/PCAfold

Low-dimensional PCA-derived manifolds and everything in between!

Primary LanguagePythonMIT LicenseMIT

License: MIT Documentation Status GitLab Binder

PCAfold is an open-source Python library for generating, analyzing and improving low-dimensional manifolds. It incorporates a variety of data preprocessing tools (including data clustering and sampling), implements several dimensionality reduction strategies and utilizes novel approaches to assess the quality of the obtained low-dimensional manifolds.

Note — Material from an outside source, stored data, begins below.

Computed values

Crystal  Symmetry  Case  experiment  Theory  Remark  Result
Al6P3AsSb2  P3m1  -0.5% uniaxial strain along [0001]  -  r²SCAN  -  V/N 23.6 A^3/atom
Co7Al  Fm-3m  uniaxial strain ∥ [001]: +0.75%  -  MEAM (force field)  without LO-TO splitting  top zone-centre optical mode 312 cm-1
ZrCdIn2  P4/mmm  -  -  HSE06  -  ΔH_f -0.32 eV per atom
RbBaSrTlI6  R3  -  -  optB88-vdW  -  ΔH_f -1.81 eV per atom
SiC  Imm2  external pressure of 10 GPa  SiC (3-layer polytype, F-43m) at ambient pressure: highest zone-centre phonon 795 cm⁻¹ (Raman)  PBEsol  without LO-TO splitting  top zone-centre optical mode 980 cm-1
Ti5Ta  P-62m  -  -  PBEsol  without LO-TO splitting  top zone-centre optical mode 274 cm-1
Al6P5As  P-4m2  uniaxial strain ∥ [001]: +1.6%  -  r²SCAN  -  ΔE vs. the undeformed cell 1.548 meV atom⁻¹; uniaxial tensile stress (negative in compression) 1.517 GPa
NaAuBaTe2  P2/c  -  -  PET-OMat-S (machine-learned potential)  -  bulk modulus 22 GPa
ZrTiCo2Cu2In2  P-4m2  +1.6% biaxial strain in the (110) plane  -  HSE12s+SOC  -  theoretical band-gap energy 0.00 eV
Sc4Sb3Se  Pm-3m  -  -  TPSS  -  ΔH_f -1.17 eV per atom
TaWRu6  P4/mmm  -  -  BEEF-vdW  -  ΔH_f -0.11 eV per atom
CaCd2Ag2  I4/mmm  fixed CaAu2Ag2 cell  -  MS2  -  theoretical band-gap energy 0.00 eV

The latest software version introduces algorithms to optimize projection topologies based on quantities of interest (QoIs) and novel tools to reconstruct QoIs from the low-dimensional data representations using partition of unity networks (POUnets).

Citing PCAfold

PCAfold is published in the SoftwareX journal. If you use PCAfold in a scientific publication, you can cite the software as:

Zdybał, K., Armstrong, E., Parente, A. and Sutherland, J.C., 2020. PCAfold: Python software to generate, analyze and improve PCA-derived low-dimensional manifolds. SoftwareX, 12, p.100630.

or using BibTeX:

@article{pcafold2020,
title = "PCAfold: Python software to generate, analyze and improve PCA-derived low-dimensional manifolds",
journal = "SoftwareX",
volume = "12",
pages = "100630",
year = "2020",
issn = "2352-7110",
doi = "https://doi.org/10.1016/j.softx.2020.100630",
url = "http://www.sciencedirect.com/science/article/pii/S2352711020303435",
author = "Kamila Zdybał and Elizabeth Armstrong and Alessandro Parente and James C. Sutherland"
}

PCAfold documentation contains a thorough user guide including equations, references and example code snippets. Numerous illustrative tutorials and demos are presented as well. The corresponding Jupyter notebooks can be found in the docs/tutorials directory.

Software architecture

A general overview for using PCAfold modules is presented in the diagram below:

Screenshot

Each module's functionalities can also be used as a standalone tool for performing a specific task and can easily combine with techniques outside of this software.

Installation

Dependencies

PCAfold requires Python>=3.8 and the latest versions of the following packages:

pip install Cython
pip install matplotlib
pip install numpy
pip install scipy
pip install termcolor
pip install pandas
pip install scikit-learn
pip install tensorflow
pip install keras
pip install tqdm

Build from source

Clone the PCAfold repository and move into the PCAfold directory created:

git clone http://gitlab.multiscale.utah.edu/common/PCAfold.git
cd PCAfold

Run installation from setup.py:

python setup.py build_ext --inplace
python setup.py install

Note, that this will be deprecated in the future, but should still work.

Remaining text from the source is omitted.